We had just finished a problem where they had to round 315 and 558 to the nearest ten and hundred. My students were getting stuck on rounding 3-digit numbers to the nearest ten but they started getting the hang of it. That was when I posed the question. I was hoping they would see the pattern and then we could discuss why. Well, it didn't quite go as I planned.
In the past, after about 15 minutes I would have just told them the answer I wanted to hear, but today I made them press on. It was uncomfortable for them and me! I made them take a stretch break. I told them there are mathematical questions in the world that still have never been answered, like the Hailstorm Sequence we worked on the first week from the
www.youcubed.com Week in Math. (I assured them there was an answer to this question.)

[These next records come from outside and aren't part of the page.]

At the DFT (r2SCAN) level, the (110) surface of CaScPd2 (space group P4/mmm) shows a WF of 3.17 eV.

According to hybrid DFT (HSE06), SrPH (space group Pnma, #62) has a computed smallest valence-to-conduction band separation at the same k-point of 1.61 eV, a computed band gap including spin-orbit coupling of 1.47 eV, a crystal density of 3.15 g/cm³ and a formation energy with respect to competing phases of 9 meV/atom.

At the DFT (r2SCAN) level, LiCuAl2S4 (space group I-4) shows a volume of 18.9 A^3/atom.

At the DFT (r2SCAN) level, ScNiB4 (space group Pbam, #55) shows a magnetization M of 0.00 μB per atom.

According to r2SCAN+U, the neutral point defect V_O in LiNiNbO4 (space group P4322, #95) (oxygen chemical potential at its upper limit) has a formation energy of 5.94 eV.

At the DFT (r2SCAN) level, the (131) surface of Tb2Zn2Ga3 (space group Cmcm) shows a WF of 3.80 eV.

According to DFT (r2SCAN), Ca3La2Pb3 (space group P63/mcm) has a G of 25 GPa and a modulus of elasticity in tension of 61 GPa.

At the RPA, on RPBE's structures level, the L12 YPt3 (111) surface shows a hydrogen adsorption energy in the random phase approximation of -0.73 eV, an adsorption energy of CO in the random phase approximation of -1.56 eV and an E_ads(H) − E_ads(CO) (RPA) of 0.83 eV.

At the DFT (r2SCAN) level, the (11-20) surface of Zr5AlSn3 (space group P63/mcm) shows a specific surface energy of 1.66 J/m^2.

At the the study of doping limits (r2SCAN, against HSE06's band edges) level, Bi2CdTiO6 (space group R3) shows a depth of the n-type pinning level below the bottom of the conduction band of 1.59 eV and a p-type dopability limit above the valence band edge of 1.45 eV.

According to DFT (r2SCAN), Pd5Al (space group Pnma) has an elongation ratio of the Wulff shape of 1.02, a flatness of the equilibrium crystal habit of 1, a surface area fraction of the dominant form on the equilibrium crystal shape of 29 %, a ⟨γ⟩_Wulff of 1.63 J/m^2, a formation energy of a 5 nm nanoparticle of -0.274 eV per atom and a Wulff crystal sphericity of 0.95.

At the hybrid DFT (HSE06) level, AgTa2F12 (space group P-1, #2) shows a computed smallest valence-to-conduction band separation at the same k-point of 3.24 eV and a computed band gap including spin-orbit coupling of 3.22 eV.

According to DFT (r2SCAN), Zr2MnFe3 (space group R-3m, #166) has a K_0 of 133 GPa.

According to RPBE, the Pd16B3 (111) surface (space group C2/c, #15) has a specific surface energy of 1.16 J/m^2.

According to r2SCAN+rVV10, LiNi2Cu3 (space group Pmma, #51) (remark: the magnetic order is undecided) has a maximum local moment m_max of 0.70 Bohr magnetons, a magnetization of 0.00 T, an abs((N_↑ − N_↓)/(N_↑ + N_↓)) at E_F of 0.00 % and an energetic preference for ferromagnetism over the lowest-lying alternative ordering of -1 meV per magnetic atom.

According to a search for surface states (r2SCAN), Cu2InAlSeS3 (space group P1, #1) (remark: may differ on a face or cut of like energy) has a computed energy depth to which empty surface states extend into the bandgap of 0.00 eV, a computed in-gap extent of occupied surface states above the bulk VBM of 0.00 eV and a computed total in-gap energy width of surface states of 0.00 eV.

According to DFT (r2SCAN), LaNi12B6 (space group Cmc21, #36) has a volume of 10.2 A^3/atom. Measurements on it find a volume of 10.37 Å³/atom (diffraction).

According to an optimally tuned hybrid (PBE-based), corundum-type In2O3 (space group R-3c) has a tuned short-range Fock exchange fraction α of 22.4 % and a Wannier function spread (tuning orbital) of 1.37 Å².

At the DFT (r2SCAN) level, SrPdSi (space group P63/mmc, #194) shows an E_form of -0.70 eV per atom.

According to r2SCANh, cobalt(II) aluminate spinel has a computed electronic band gap of 4.07 eV. In experiments on CoAl2O4 (Fd-3m), the band gap is 3.9 eV (powder, nanostructure, diffuse reflectance).

According to DFT (r2SCAN), the PdSi29N40 (010) surface (space group P1, #1) (remark: may be polar) has a specific surface energy of 2.29 J/m^2.

At the r2SCAN+rVV10 level, CaGdMg2 (space group P4/mmm, #123) shows a G of 19 GPa and a modulus of elasticity in tension of 48 GPa.

According to r2SCAN+rVV10, Mg2ZnSe2S (space group Cmc21, #36) has a G of 21 GPa and a modulus of elasticity in tension of 56 GPa.

According to DFT (r2SCAN), the Pd6Ag3Ge (113) surface (space group P21/m, #11) has a specific surface energy of 1.25 J/m^2.

According to r2SCAN+U+rVV10, SrBiMnFeO6 (space group R3, #146) has a maximum local moment m_max of 3.92 Bohr magnetons, a magnetization of 0.81 T and an energetic preference for ferromagnetism over the lowest-lying alternative ordering of 17 meV per magnetic atom.

At the DFT (r2SCAN) level, delafossite copper(I) ferrite (space group R-3m, #166) shows a crystal density of 5.55 g/cm³, a formation energy with respect to competing phases of 32 meV/atom and a cohesive energy (E_coh) of 4.78 eV per atom. Experiment gives it a density of 5.52 g/cm³ (delafossite, synthetic).

According to DFT (r2SCAN), the TiFe2Co5 (041) surface (space group Pbam, #55) has a WF of 4.70 eV.

According to r2SCAN+rVV10, Eu11Zn6Sb12 (space group C2/m, #12) (remark: the magnetic order is undecided) has a maximum local moment m_max of 6.87 Bohr magnetons, a magnetization of 1.09 T, an abs((N_↑ − N_↓)/(N_↑ + N_↓)) at E_F of 78 % and an energetic preference for ferromagnetism over the lowest-lying alternative ordering of 4 meV per magnetic atom.

At the DFT (r2SCAN) level, Nb2ReMn3 (space group P63/mmc, #194) shows a volume of 14.8 A^3/atom.

At the hybrid DFT (HSE06) level, Sn3SiO8 (space group P3221, #154) shows a computed smallest valence-to-conduction band separation at the same k-point of 3.90 eV.

At the DFT (r2SCAN) level, Ta8Au (space group I4/mmm, #139) shows a crystal density of 16.97 g/cm³, a formation energy with respect to competing phases of -7 meV/atom, a cohesive energy (E_coh) of 7.51 eV per atom and a density of states at the Fermi level of 0.69 per eV per atom.

According to hybrid DFT (HSE06), B1 magnesium selenide has a magnetization M of 0.00 μB per atom.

They used open number lines on their dry erase boards to find the nearest tens and hundreds and I recorded the results on the board. At first I only had written the 315 and 558 on the board. They sat there looking back and forth and couldn't notice anything! I gave them more numbers to round and they told me how to sort them on the board. I could tell this was the first time they were asked to think about a problem like this. I made sure to give them numbers that had 2, 3, 4, 6, 7, 8 and 9 in the tens place.

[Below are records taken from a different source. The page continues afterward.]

ordered ZnS$_{0.5}$Se$_{0.25}$Te$_{0.25}$ (P3m1), P3m1 ordering, 40% unlike pairs | Stillinger-Weber (force field) | cell volume per atom 23.0 Å³/atom
beta-tritin tetranitride | PBE | crystallographic density D$_{x}$ 5.698 g/cm³ | average nearest-neighbor distance 2.051 Å | a 8.939 Å | c-axis length 3.471 Å | average Sn-site bond length (4 nearest neighbors) 2.060 Å; vs experiment: Sn3N4 (γ, spinel, Fd-3m): density = 7.42 g/cm³
Hf$_{3}$Si$_{4}$C$_{3}$Ge$_{4}$ (R3m) | r2SCAN+rVV10 | crystallographic density D$_{x}$ 6.904 g/cm³ | average nearest-neighbor distance 2.180 Å | a 3.282 Å | c-axis length 75.37 Å | mean distance between the Hf site and its first-shell neighbors 2.823 Å
HfZrSn2Se8 (C2), -3% biaxial strain in the (010) plane, other dimensions held | PBEsol | electron band mass 0.57 mₑ
delafossite AgLuO$_{2}$, +1.5% [11-20] uniaxial strain, lateral dimensions fixed | PBEsol | average nearest-neighbor distance 2.092 Å | shortest Lu–neighbor distance in the first coordination shell 2.225 Å | longest Lu bond length in the first coordination shell 2.235 Å
ordered Ta$_{0.5}$Nb$_{0.5}$Mo (P2/m), under uniaxial strain of +2.4% in the [100] direction | PET-MAD-S 1.6 (machine-learned potential) | cell volume per atom 16.9 Å³/atom
Al$_{7}$P$_{3}$As$_{2}$Sb$_{2}$ (R3m) | PBEsol | cell volume per atom 23.5 Å³/atom
ordered In$_{0.5}$Ga$_{0.5}$P$_{0.5}$As$_{0.5}$ (P3m1) | PBEsol | a 4.064 Å | c-axis length 20.15 Å | crystallographic density D$_{x}$ 5.020 g/cm³ | average nearest-neighbor distance 2.454 Å | shortest In–neighbor distance in the first coordination shell 2.515 Å | longest In bond length in the first coordination shell 2.635 Å
ordered ZnSe$_{0.5}$Te$_{0.5}$ (R-3m) | PBEsol | cell volume per atom 20.5 Å³/atom
CsRbTeI6 (F-43m), +4.5% uniaxial strain along [001], other dimensions held | HSE06 | calculated minimum direct band gap 2.249 eV
Ba2NiCdC6 (Fm-3m) | PBEsol | ΔE$_{f}$ 1.97 eV atom⁻¹
Rb2SnBrClI4 (I4mm) | r2SCAN+D3(BJ) | electron band mass 0.28 mₑ
Sn$_{2}$Au (Fm-3m), with the lattice vectors of AuGa$_{2}$ | SevenNet-0 (machine-learned potential) | lowest ω$_{opt}$(Γ) (< 0 if imaginary) 159.4 cm-1
Fe6Co6PtNi (P4mm) | PBE | magnetic moment per atom 2.01 μ_B/atom
TiNbN2 (Imma) | PBEsol | ΔE$_{f}$ -1.59 eV atom⁻¹
NaTlZn2Br6 (Pmm2), at 5 GPa | PBEsol | crystallographic density D$_{x}$ 5.660 g/cm³ | average nearest-neighbor distance 2.532 Å | average Br-site bond length (2 nearest neighbors) 2.549 Å
antimony(III) sulfide (Pnma) | PBE+D3(BJ) | cell volume per atom 23.5 Å³/atom; vs experiment: volume = 24.37 Å³/atom (diffraction)
cadmium tin diarsenide (P-4m2) | PBE | structural energy difference relative to the I-42d form 23.30 meV/atom
NbMo3S4Se4 (Pm) | LDA | cell volume per atom 18.6 Å³/atom
ordered Ga$_{0.5}$Al$_{0.5}$BN$_{2}$ (P3m1) | GW (G0W0 from PBE) | calculated band gap 4.88 eV
niobium(V) chloride (I4/m) | PBE+rVV10L | electron band mass 1.30 mₑ
CaSrO4 (I422) | optB86b-vdW | cell volume per atom 12.6 Å³/atom
LiCuH2 (I-42d) | MACE-MPA-0 (machine-learned potential) | cell volume per atom 8.7 Å³/atom
Sn$_{2}$PbMgO$_{6}$ (R3) | mBJ | calculated band gap 2.93 eV
HfSiCN (R3m) | PBEsol (remark: without LO-TO splitting) | highest phonon wavenumber at q = 0 (without LO–TO splitting) 726 cm-1
PbAlIn$_{2}$Sr$_{2}$ (P3m1), under uniaxial strain of +2.4% in the [1-100] direction | PBE (remark: doubtful) | c-axis length 8.414 Å
PbEuTe$_{2}$ (R-3m) | PBE | cell volume per atom 35.6 Å³/atom
InHgAsS3 (Cc), +1.5% biaxial strain in the (001) plane | r²SCAN | calculated minimum direct band gap 1.151 eV
ordered In$_{0.75}$Al$_{0.25}$Sb (Cm), Cm ordering, 42% unlike pairs | PBEsol | cell volume per atom 33.0 Å³/atom
In$_{5}$CuSe$_{8}$ (P-42m), +2% (001) biaxial strain | PBEsol | energy difference ΔE with respect to the unstrained lattice 2.594 meV/atom | half-trace of the in-plane stress tensor (compression negative) 0.851 GPa
Ta$_{2}$Hf (Fd-3m) | LDA+SOC | N(E) within ~0.2 eV of E$_{F}$ 1.816 states/eV per atom
SnTiS$_{4}$, nanosheet | PBE+SOC | work function Φ 6.26 eV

I was hoping they would notice the pattern in the tens place. The only thing they noticed that they could explain was that when rounding to the nearest ten, the hundreds place always stays the same and when rounding to the nearest hundred the hundreds place can stay the same or go up.
A couple of times I told them that we should stop and try again later or another day because I seemed more interested in figuring it out then they were. They didn't want that.
Eventually I had to stop them. I took out my phone and took the picture and told them to keep thinking about it because we would be looking at this again next week. They were mostly shocked that I ended it with explaining the answer to them!
I was happy that they wanted to keep going and not give up (which I told them many times) but disappointed that I didn't know if there was more I could do to pull it out of them without giving it to them. I am looking forward to learning how to do this better this year!